Hi @joshuaborn, I haven't had a chance to look at this yet unfortunately but hopefully will over the next few weeks.

There's no guarantee that this is the same issue affecting you. Would you be able to provide an example file that I can test by any chance?

joshuaborn commented 2 years ago

Hi, @gorcha . The particular file I first encountered the issue with was a restricted use file, but I've seen it with at least one other data set since then. I should have some time this weekend to try it out with public use data files, and if I can replicate it, I'll share.

gorcha commented 2 years ago

Thanks @joshuaborn, much appreciated!

joshuaborn commented 1 year ago

NSFG_example.zip

I neglected to follow-up on this back in September, but I was using Haven today and found a good example of this issue with public use data. Attached are four files from the National Survey of Family Growth 2017-2019 public use data.

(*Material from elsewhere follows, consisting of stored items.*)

Predictions of a model fitted to DFT (not first-principles results)

trigonal MgCl₂(0001) on cubic CaS(100) was studied in ML-r2SCAN+rVV10 with HSE06 band edges, where its barrier height for holes going from MgCl₂ to CaS equals -3.8 eV.

cubic C(111) on rhombohedral Bi₂Se₃(0001) was studied in ML-r2SCAN+rVV10 with HSE06 band edges, where its barrier height for holes going from C to Bi₂Se₃ equals -0.9 eV.

Within ML-r2SCAN+rVV10 with HSE06 band edges, cubic CdS(110) on cubic La₂O₃(110) is found to have a barrier height for holes going from CdS to La₂O₃ of 0.7 eV.

Within ML-r2SCAN+rVV10 with HSE06 band edges, rhombohedral TlBiTe₂(0001) on cubic Rb₂TeCl₆(111) is found to have a barrier height for holes going from TlBiTe₂ to Rb₂TeCl₆ of 2.5 eV.

Within ML-r2SCAN+rVV10 with HSE06 band edges, cubic ZnS(110) on cubic YN(100) is found to have a barrier height for holes going from ZnS to YN of -0.9 eV.

Within ML-r2SCAN+rVV10 with HSE06 band edges, monoclinic As₂Te₃(100) on orthorhombic PtF₄(010) is found to have a barrier height for holes going from As₂Te₃ to PtF₄ of 1.9 eV.

P-3m1 CaMg2As2(10-11) on C2/m AlNbO4(110) was studied in ML-r2SCAN+rVV10 with HSE06 band edges, where its barrier height for holes going from CaMg₂As₂ to AlNbO₄ equals 4.0 eV.

Within ML-r2SCAN+rVV10 with HSE06 band edges, cubic NaBr(100) on orthorhombic InGaN₂(100) [wurtzite (11-20)] is found to have a barrier height for holes going from NaBr to InGaN₂ of -2.1 eV.

Within ML-r2SCAN+rVV10 with HSE06 band edges, monoclinic Al₂O₃(100) on rhombohedral NaErS₂(101̄4) (remark: 4f levels left out) is found to have a barrier height for holes going from Al₂O₃ to NaErS₂ of -2.3 eV.

Within ML-r2SCAN+rVV10 with HSE06 band edges, orthorhombic Li₃PO₄(100) on orthorhombic Bi₂TeO₆(110) is found to have a barrier height for holes going from Li₃PO₄ to Bi₂TeO₆ of -0.5 eV.

rhombohedral GaF₃(0001) on rhombohedral InF₃(0001) was studied in ML-r2SCAN+rVV10 with HSE06 band edges, where its barrier height for holes going from GaF₃ to InF₃ equals -0.4 eV.

Within ML-r2SCAN+rVV10 with HSE06 band edges, rhombohedral AgScO₂(0001) on tetragonal CuGaS₂(110) is found to have a barrier height for holes going from AgScO₂ to CuGaS₂ of -0.2 eV.

Within ML-r2SCAN+rVV10 with HSE06 band edges, orthorhombic PtF₄(110) on tetragonal NiSi₃P₄(102) is found to have a barrier height for holes going from PtF₄ to NiSi₃P₄ of -1.5 eV.

Within ML-r2SCAN+rVV10 with HSE06 band edges, orthorhombic TlI(010) on orthorhombic OsSb₂(110) is found to have a barrier height for holes going from TlI to OsSb₂ of -0.4 eV.

Within ML-r2SCAN+rVV10 with HSE06 band edges, F-43m BN(110) on Pm-3m ScF3(110) is found to have a barrier height for holes going from BN to ScF₃ of 4.1 eV.

Within ML-r2SCAN+rVV10 with HSE06 band edges, rhombohedral Sb₂Te₂Se(0001) on tetragonal AgGaTe₂(110) is found to have a barrier height for holes going from Sb₂Te₂Se to AgGaTe₂ of 0.3 eV.

Within ML-r2SCAN+rVV10 with HSE06 band edges, tetragonal TlInTe₂(110) on rhombohedral Al₂O₃(011̄2), coincidence cell 2 is found to have a barrier height for holes going from TlInTe₂ to Al₂O₃ of 3.5 eV.

Within ML-r2SCAN+rVV10 with HSE06 band edges, P-4m2 AlInP2(100) [zincblende (110)] on P2/c Lu2WO6(100) is found to have a barrier height for holes going from AlInP₂ to Lu₂WO₆ of 3.3 eV.

Within ML-r2SCAN+rVV10 with HSE06 band edges, orthorhombic BaZnOS(011) on rhombohedral MgB₉N(101̄1) is found to have a barrier height for holes going from BaZnOS to MgB₉N of -0.8 eV.

Within ML-r2SCAN+rVV10 with HSE06 band edges, orthorhombic AlGaN₂(010) [wurtzite (10-10)] on cubic BAs(110) is found to have a barrier height for holes going from AlGaN₂ to BAs of -2.4 eV.

Within ML-r2SCAN+rVV10 with HSE06 band edges, cubic NaF(100) on rhombohedral SrCN₂(011̄2) is found to have a barrier height for holes going from NaF to SrCN₂ of -4.0 eV.

Within ML-r2SCAN+rVV10 with HSE06 band edges, hexagonal BaAgP(101̄0) on TiO₂(112) (I4₁/amd) is found to have a barrier height for holes going from BaAgP to TiO₂ of 3.6 eV.

orthorhombic RuAs₂(010) on cubic InP(111)B was studied in ML-r2SCAN+rVV10 with HSE06 band edges, where its barrier height for holes going from RuAs₂ to InP equals -0.1 eV.

Cmc21 HfGeTe4(010) on Imma MgB7(011) was studied in ML-r2SCAN+rVV10 with HSE06 band edges, where its barrier height for holes going from HfGeTe₄ to MgB₇ equals 0.7 eV.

The d2017_2019femresp.sas7bdat and d2017_2019femresp.sas7bcat pair load using read_sas just fine, but trying to use read_sas with the d2017_2019fempreg.sas7bdat and d2017_2019fempreg.sas7bcat pair leads to an error message of the form

Error: Failed to parse .../d2017_2019fempreg.sas7bcat: Invalid file, or file has unsupported features.

Using read_sas on just d2017_2019fempreg.sas7bdat without the catalog file works.

I'm using R version 4.2.2 on Windows 11 with Haven version 2.5.1.

The interesting thing about this example is that the pregnancy data table (d2017_2019fempreg) is ultimately derived from the female respondents table (d2017_2019femresp). I tried examining the two catalog files in SAS using PROC CATALOG, but didn't see anything obvious in one, but not the other.

As an aside, since these parse errors seem to happen with catalog files more than with regular SAS data files, maybe it would be worth adding to Haven the ability to side-load value labels from a sas7bdat file or even a CSV file? It seems pretty straightforward to load another table and call labelled as needed, and SAS can export its value labels to a regular data table easily with PROC CONTENTS, etc. I would be willing to work on this, since it would save me time in the long run.

gorcha commented 1 year ago

Hi @joshuaborn, thanks for the extra example file - there have been a few recent updates in the dev version of ReadStat for catalog file reading that might resolve these issues, I'll check it out.

I suspect this is a little different to the initial problem in this issue (which was specifically a problem with Unix 64 bit file formats), but there are some other bugs that have been fixed that might affect this one.

gorcha commented 1 year ago

Hi @joshuaborn, can confirm that the recent ReadStat changes have fixed the issue with this file. They've just released an update over there so these should be in haven shortly!

joshuaborn commented 1 year ago

Hi, @gorcha. Thanks for confirming that! And my apologies for resurrecting the wrong issue thread.

gorcha commented 1 year ago

No worries at all!